**What you have to do**
Whatever lines the data contains, output all of them unchanged.

**Information supplied**
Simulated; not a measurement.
{"formula": "Tl2B12H12", "space_group": "Fm-3", "property": "spin–orbit splittings at the band edges", "method": {"name": "r²SCAN with spin–orbit coupling", "program": "dft", "known_error": "In our tests on 11 semiconductors with no atom heavier than tellurium, r²SCAN's split-off energies were typically 5% under the measured ones (in Carrier and Wei, arXiv:cond-mat/0403409), while its gaps are usually too narrow, and its spin splittings have had only one test against measurement (Sakano et al., arXiv:1205.3005)."}, "notes": ["The bands, and so the gap, were made self-consistent with spin–orbit coupling, with no atom moved.", "The crystal has an inversion, which with time reversal keeps every level twofold, so no band's spins are split.", "The remaining notes are on the crystal's structure and ground state.", "The gap in r²SCAN is typically 20 to 30% too narrow, by our tests.", "With spin–orbit coupling a gap in r²SCAN is usually too narrow, so it needn't be nearer the real one than the gap without."], "values": {"r²SCAN_gap_without_the_coupling_eV": 4.82, "r²SCAN_gap_with_the_coupling_eV": 4.15, "valence_top_at": "Γ", "conduction_bottom_at": "X", "valence_spin_splitting_meV": 0, "valence_spin_splitting_coefficient_α_eV_Å": 0, "conduction_spin_splitting_meV": 0, "conduction_spin_splitting_coefficient_α_eV_Å": 0}, "structure": {"cell": {"a": 10.707}, "sites": [["Tl", "8c", 0.25, 0.25, 0.25], ["B", "48h", 0, 0.0825, 0.1344], ["H", "48h", 0, 0.1399, 0.2306]], "relaxed_in": "r²SCAN", "starting_structure": "a calculated one from the Materials Project"}, "ground_state": {"method": "r²SCAN", "program": "dft", "energy_above_hull_meV_per_atom": 0, "magnetic_order": "none"}, "notes_on_the_results": {"notes": ["Without the coupling, the conduction edge at X has three levels within 575 meV. With it, the second pair of levels there lies 729 meV higher than the first, and the third 1.07 eV higher. The closest fit to one threefold level has a split-off energy of 805 meV. That doesn't count as a value, since levels so far apart may be unrelated, and fit by chance.", "Without the coupling, the valence edge isn't a threefold level that lies clear of the other bands, so it gets no split-off energy."]}, "run_times": {"this_property": ["r²SCAN+SOC single point with band energies (26 atoms, 3×3×3 k-mesh, with a search for the band edges over many further k-points): 7 s on 16 vCPUs (AMD EPYC)."]}}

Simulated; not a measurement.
{"formula": "Zn3FeCr8S16", "space_group": "R3m", "property": "effective masses", "method": {"name": "r²SCAN without spin–orbit coupling or phonons, as the bare bands' conductivity masses, averaged over each edge's carriers at 300 K", "program": "The DFT code and BoltzTraP2 26.3.1"}, "notes": ["A carrier's mass is the harmonic mean over directions.", "The distance to the next band is the least at one k-point, among the states within 0.1 eV of the edge.", "The masses are averaged over magnetic domains.", "A density-of-states mass is that of one band with both spins which would hold as many carriers.", "The moments are held in their order, which a real crystal may have lost at 300 K. Another order, even of nearly the same energy, can halve or double a heavy mass.", "The calculated cell is nearly 2 copies of a smaller one. That folds the bands, so the next band can be the same one, brought from another wavevector.", "The remaining notes are on the crystal's structure and ground state.", "r²SCAN's large moments can open a gap in a chalcogenide or pnictide of Fe, Co or Ni that is really a metal, as FeSe is, though a real gap may also be over twice as wide.", "r²SCAN can choose the wrong magnetic order, or give one to a crystal that really has none."], "caution": "Some of these results are doubtful; see the notes after them.", "structure": {"cell": {"a": 7.061, "c": 34.628}, "sites": [["Zn", "3a", 0, 0, 0], ["Zn", "3a", 0, 0, 0.1253], ["Zn", "3a", 0, 0, 0.5002], ["Fe", "3a", 0, 0, 0.6249], ["Cr", "3a", 0, 0, 0.3125], ["Cr", "3a", 0, 0, 0.8125], ["Cr", "9b", 0.167, 0.833, 0.3959], ["Cr", "9b", 0.167, 0.833, 0.8961], ["S", "3a", 0, 0, 0.1924], ["S", "3a", 0, 0, 0.4331], ["S", "3a", 0, 0, 0.6915], ["S", "3a", 0, 0, 0.9328], ["S", "9b", 0.1544, 0.8456, 0.7693], ["S", "9b", 0.1547, 0.8453, 0.2695], ["S", "9b", 0.1791, 0.8209, 0.0224], ["S", "9b", 0.1796, 0.8204, 0.5226]], "relaxed_in": "r²SCAN", "starting_structure": "a calculated one from the Materials Project"}, "values": {"electron_mass_mₑ": 5.6, "electron_masses_by_direction_mₑ": {"in the ab plane": 5.1, "along c": 7.2}, "electron_density_of_states_mass_mₑ": 4.2, "effective_density_of_conduction_states_at_300_K_per_cm3": 2.2e+20, "distance_to_the_next_conduction_band_of_its_spin_eV": 0.0, "distance_to_the_conduction_bottom_of_the_other_spin_eV": 0.03, "hole_mass_mₑ": 4.4, "hole_masses_by_direction_mₑ": {"in the ab plane": 4.2, "along c": 4.9}, "hole_density_of_states_mass_mₑ": 4.2, "effective_density_of_valence_states_at_300_K_per_cm3": 2.1e+20, "distance_to_the_next_valence_band_of_its_spin_eV": 0.7, "distance_to_the_valence_top_of_the_other_spin_eV": 0.64}, "ground_state": {"method": "r²SCAN", "program": "dft", "energy_above_hull_meV_per_atom": 0, "magnetic_order": "ferrimagnetic"}, "notes_on_the_results": {"notes": ["The gap of these bands, 0.55 eV, is well under HSE06's, 1.92, but HSE06 can overstate the gaps of such compounds, so either may be the nearer.", "The real crystal may be a metal, without these band edges.", "The remaining notes are on the crystal's structure and ground state.", "In its magnetic order, a distortion strains the crystal by up to 0.3% and shifts atoms by up to 0.02 Å, which is averaged out in the structure that is given."], "on_the_method": {"known_error": "We have no test on magnets or on bands as narrow as its electrons' and holes', whose masses depend strongly on the functional, and whose real carriers often hop as small polarons."}}, "run_times": {"this_property": ["r²SCAN single point with band energies, 9 runs (28 atoms, 196 k-points, spin-polarised): from 1.7 min (bands at 1 k-point) to 5.4 min (bands at 265 k-points) on 16 vCPUs, summing to 34 min.", "BoltzTraP2, band interpolation and Boltzmann transport (28 atoms, 8 bands, 570 irreducible k-points): 13 s on 4 vCPUs (Intel Xeon).", "Together these used 9.1 vCPU-hours."]}}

**Finished exercise**
Simulated; not a measurement.
{"formula": "Tl2B12H12", "space_group": "Fm-3", "property": "spin–orbit splittings at the band edges", "method": {"name": "r²SCAN with spin–orbit coupling", "program": "dft", "known_error": "In our tests on 11 semiconductors with no atom heavier than tellurium, r²SCAN's split-off energies were typically 5% under the measured ones (in Carrier and Wei, arXiv:cond-mat/0403409), while its gaps are usually too narrow, and its spin splittings have had only one test against measurement (Sakano et al., arXiv:1205.3005)."}, "notes": ["The bands, and so the gap, were made self-consistent with spin–orbit coupling, with no atom moved.", "The crystal has an inversion, which with time reversal keeps every level twofold, so no band's spins are split.", "The remaining notes are on the crystal's structure and ground state.", "The gap in r²SCAN is typically 20 to 30% too narrow, by our tests.", "With spin–orbit coupling a gap in r²SCAN is usually too narrow, so it needn't be nearer the real one than the gap without."], "values": {"r²SCAN_gap_without_the_coupling_eV": 4.82, "r²SCAN_gap_with_the_coupling_eV": 4.15, "valence_top_at": "Γ", "conduction_bottom_at": "X", "valence_spin_splitting_meV": 0, "valence_spin_splitting_coefficient_α_eV_Å": 0, "conduction_spin_splitting_meV": 0, "conduction_spin_splitting_coefficient_α_eV_Å": 0}, "structure": {"cell": {"a": 10.707}, "sites": [["Tl", "8c", 0.25, 0.25, 0.25], ["B", "48h", 0, 0.0825, 0.1344], ["H", "48h", 0, 0.1399, 0.2306]], "relaxed_in": "r²SCAN", "starting_structure": "a calculated one from the Materials Project"}, "ground_state": {"method": "r²SCAN", "program": "dft", "energy_above_hull_meV_per_atom": 0, "magnetic_order": "none"}, "notes_on_the_results": {"notes": ["Without the coupling, the conduction edge at X has three levels within 575 meV. With it, the second pair of levels there lies 729 meV higher than the first, and the third 1.07 eV higher. The closest fit to one threefold level has a split-off energy of 805 meV. That doesn't count as a value, since levels so far apart may be unrelated, and fit by chance.", "Without the coupling, the valence edge isn't a threefold level that lies clear of the other bands, so it gets no split-off energy."]}, "run_times": {"this_property": ["r²SCAN+SOC single point with band energies (26 atoms, 3×3×3 k-mesh, with a search for the band edges over many further k-points): 7 s on 16 vCPUs (AMD EPYC)."]}}

Simulated; not a measurement.
{"formula": "Zn3FeCr8S16", "space_group": "R3m", "property": "effective masses", "method": {"name": "r²SCAN without spin–orbit coupling or phonons, as the bare bands' conductivity masses, averaged over each edge's carriers at 300 K", "program": "The DFT code and BoltzTraP2 26.3.1"}, "notes": ["A carrier's mass is the harmonic mean over directions.", "The distance to the next band is the least at one k-point, among the states within 0.1 eV of the edge.", "The masses are averaged over magnetic domains.", "A density-of-states mass is that of one band with both spins which would hold as many carriers.", "The moments are held in their order, which a real crystal may have lost at 300 K. Another order, even of nearly the same energy, can halve or double a heavy mass.", "The calculated cell is nearly 2 copies of a smaller one. That folds the bands, so the next band can be the same one, brought from another wavevector.", "The remaining notes are on the crystal's structure and ground state.", "r²SCAN's large moments can open a gap in a chalcogenide or pnictide of Fe, Co or Ni that is really a metal, as FeSe is, though a real gap may also be over twice as wide.", "r²SCAN can choose the wrong magnetic order, or give one to a crystal that really has none."], "caution": "Some of these results are doubtful; see the notes after them.", "structure": {"cell": {"a": 7.061, "c": 34.628}, "sites": [["Zn", "3a", 0, 0, 0], ["Zn", "3a", 0, 0, 0.1253], ["Zn", "3a", 0, 0, 0.5002], ["Fe", "3a", 0, 0, 0.6249], ["Cr", "3a", 0, 0, 0.3125], ["Cr", "3a", 0, 0, 0.8125], ["Cr", "9b", 0.167, 0.833, 0.3959], ["Cr", "9b", 0.167, 0.833, 0.8961], ["S", "3a", 0, 0, 0.1924], ["S", "3a", 0, 0, 0.4331], ["S", "3a", 0, 0, 0.6915], ["S", "3a", 0, 0, 0.9328], ["S", "9b", 0.1544, 0.8456, 0.7693], ["S", "9b", 0.1547, 0.8453, 0.2695], ["S", "9b", 0.1791, 0.8209, 0.0224], ["S", "9b", 0.1796, 0.8204, 0.5226]], "relaxed_in": "r²SCAN", "starting_structure": "a calculated one from the Materials Project"}, "values": {"electron_mass_mₑ": 5.6, "electron_masses_by_direction_mₑ": {"in the ab plane": 5.1, "along c": 7.2}, "electron_density_of_states_mass_mₑ": 4.2, "effective_density_of_conduction_states_at_300_K_per_cm3": 2.2e+20, "distance_to_the_next_conduction_band_of_its_spin_eV": 0.0, "distance_to_the_conduction_bottom_of_the_other_spin_eV": 0.03, "hole_mass_mₑ": 4.4, "hole_masses_by_direction_mₑ": {"in the ab plane": 4.2, "along c": 4.9}, "hole_density_of_states_mass_mₑ": 4.2, "effective_density_of_valence_states_at_300_K_per_cm3": 2.1e+20, "distance_to_the_next_valence_band_of_its_spin_eV": 0.7, "distance_to_the_valence_top_of_the_other_spin_eV": 0.64}, "ground_state": {"method": "r²SCAN", "program": "dft", "energy_above_hull_meV_per_atom": 0, "magnetic_order": "ferrimagnetic"}, "notes_on_the_results": {"notes": ["The gap of these bands, 0.55 eV, is well under HSE06's, 1.92, but HSE06 can overstate the gaps of such compounds, so either may be the nearer.", "The real crystal may be a metal, without these band edges.", "The remaining notes are on the crystal's structure and ground state.", "In its magnetic order, a distortion strains the crystal by up to 0.3% and shifts atoms by up to 0.02 Å, which is averaged out in the structure that is given."], "on_the_method": {"known_error": "We have no test on magnets or on bands as narrow as its electrons' and holes', whose masses depend strongly on the functional, and whose real carriers often hop as small polarons."}}, "run_times": {"this_property": ["r²SCAN single point with band energies, 9 runs (28 atoms, 196 k-points, spin-polarised): from 1.7 min (bands at 1 k-point) to 5.4 min (bands at 265 k-points) on 16 vCPUs, summing to 34 min.", "BoltzTraP2, band interpolation and Boltzmann transport (28 atoms, 8 bands, 570 irreducible k-points): 13 s on 4 vCPUs (Intel Xeon).", "Together these used 9.1 vCPU-hours."]}}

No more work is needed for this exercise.